**Work request**
Look below for the line containing "held, relaxed in PBE". Output it and each remaining line of the entries exactly, and nothing else.

Material for the task section start

Relaxed structures: GeSc2Se2Te2

A uniaxial stress strained GeSc2Se2Te2 along [100]. Positive strain is tensile. Indices refer to the conventional cell of the ordered crystal (I-4m2). The atoms and the rest of the lattice relaxed, so that the only stress is the imposed one.

GeSc2Se2Te2 (I-4m2), +0.75% uniaxial strain along [100], relaxed in r2SCAN (VASP):
{"group": "Imm2", "cell": {"a": 5.664, "b": 5.714, "c": 11.572}, "sites": [["Ge", "2a", 0, 0, 0.001], ["Sc", "2a", 0, 0, 0.4998], ["Sc", "2b", 0, 0.5, 0.2499], ["Se", "2b", 0, 0.5, 0.013], ["Se", "2b", 0, 0.5, 0.4867], ["Te", "2a", 0, 0, 0.2538], ["Te", "2a", 0, 0, 0.7458]]}

GeSc2Se2Te2 (I-4m2), +0.75% uniaxial strain along [100], relaxed in PBE (GPAW):
{"group": "Imm2", "cell": {"a": 5.67, "b": 5.719, "c": 11.588}, "sites": [["Ge", "2a", 0, 0, 0.0008], ["Sc", "2a", 0, 0, 0.4998], ["Sc", "2b", 0, 0.5, 0.2499], ["Se", "2b", 0, 0.5, 0.0129], ["Se", "2b", 0, 0.5, 0.4868], ["Te", "2a", 0, 0, 0.2543], ["Te", "2a", 0, 0, 0.7456]]}

GeSc2Se2Te2 (I-4m2), +1.5% uniaxial strain along [100], relaxed in r2SCAN (VASP):
{"group": "Imm2", "cell": {"a": 5.657, "b": 5.757, "c": 11.565}, "sites": [["Ge", "2a", 0, 0, 0.002], ["Sc", "2a", 0, 0, 0.4995], ["Sc", "2b", 0, 0.5, 0.2498], ["Se", "2b", 0, 0.5, 0.0129], ["Se", "2b", 0, 0.5, 0.4865], ["Te", "2a", 0, 0, 0.2536], ["Te", "2a", 0, 0, 0.7456]]}

GeSc2Se2Te2 (I-4m2), +1.5% uniaxial strain along [100], relaxed in PBE (GPAW):
{"group": "Imm2", "cell": {"a": 5.663, "b": 5.762, "c": 11.582}, "sites": [["Ge", "2a", 0, 0, 0.0015], ["Sc", "2a", 0, 0, 0.4995], ["Sc", "2b", 0, 0.5, 0.2498], ["Se", "2b", 0, 0.5, 0.0129], ["Se", "2b", 0, 0.5, 0.4866], ["Te", "2a", 0, 0, 0.2542], ["Te", "2a", 0, 0, 0.7455]]}

GeSc2Se2Te2 (I-4m2), +2.25% uniaxial strain along [100], relaxed in r2SCAN (VASP):
{"group": "Imm2", "cell": {"a": 5.65, "b": 5.799, "c": 11.559}, "sites": [["Ge", "2a", 0, 0, 0.0029], ["Sc", "2a", 0, 0, 0.4993], ["Sc", "2b", 0, 0.5, 0.2497], ["Se", "2b", 0, 0.5, 0.0129], ["Se", "2b", 0, 0.5, 0.4862], ["Te", "2a", 0, 0, 0.2535], ["Te", "2a", 0, 0, 0.7454]]}

GeSc2Se2Te2 (I-4m2), +2.25% uniaxial strain along [100], relaxed in PBE (GPAW):
{"group": "Imm2", "cell": {"a": 5.656, "b": 5.804, "c": 11.575}, "sites": [["Ge", "2a", 0, 0, 0.0022], ["Sc", "2a", 0, 0, 0.4993], ["Sc", "2b", 0, 0.5, 0.2497], ["Se", "2b", 0, 0.5, 0.0128], ["Se", "2b", 0, 0.5, 0.4864], ["Te", "2a", 0, 0, 0.2541], ["Te", "2a", 0, 0, 0.7454]]}

GeSc2Se2Te2 (I-4m2), +2.25% uniaxial strain along [100], other dimensions held, relaxed in r2SCAN (VASP):
{"group": "Imm2", "cell": {"a": 5.672, "b": 5.799, "c": 11.579}, "sites": [["Ge", "2a", 0, 0, 0.0027], ["Sc", "2a", 0, 0, 0.4994], ["Sc", "2b", 0, 0.5, 0.2497], ["Se", "2b", 0, 0.5, 0.0133], ["Se", "2b", 0, 0.5, 0.4859], ["Te", "2a", 0, 0, 0.2537], ["Te", "2a", 0, 0, 0.7453]]}

GeSc2Se2Te2 (I-4m2), +2.25% uniaxial strain along [100], other dimensions held, relaxed in PBE (GPAW):
{"group": "Imm2", "cell": {"a": 5.676, "b": 5.804, "c": 11.596}, "sites": [["Ge", "2a", 0, 0, 0.002], ["Sc", "2a", 0, 0, 0.4994], ["Sc", "2b", 0, 0.5, 0.2498], ["Se", "2b", 0, 0.5, 0.0132], ["Se", "2b", 0, 0.5, 0.4861], ["Te", "2a", 0, 0, 0.2543], ["Te", "2a", 0, 0, 0.7452]]}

Material for the task section end

**Finished task**
GeSc2Se2Te2 (I-4m2), +2.25% uniaxial strain along [100], other dimensions held, relaxed in PBE (GPAW):
{"group": "Imm2", "cell": {"a": 5.676, "b": 5.804, "c": 11.596}, "sites": [["Ge", "2a", 0, 0, 0.002], ["Sc", "2a", 0, 0, 0.4994], ["Sc", "2b", 0, 0.5, 0.2498], ["Se", "2b", 0, 0.5, 0.0132], ["Se", "2b", 0, 0.5, 0.4861], ["Te", "2a", 0, 0, 0.2543], ["Te", "2a", 0, 0, 0.7452]]}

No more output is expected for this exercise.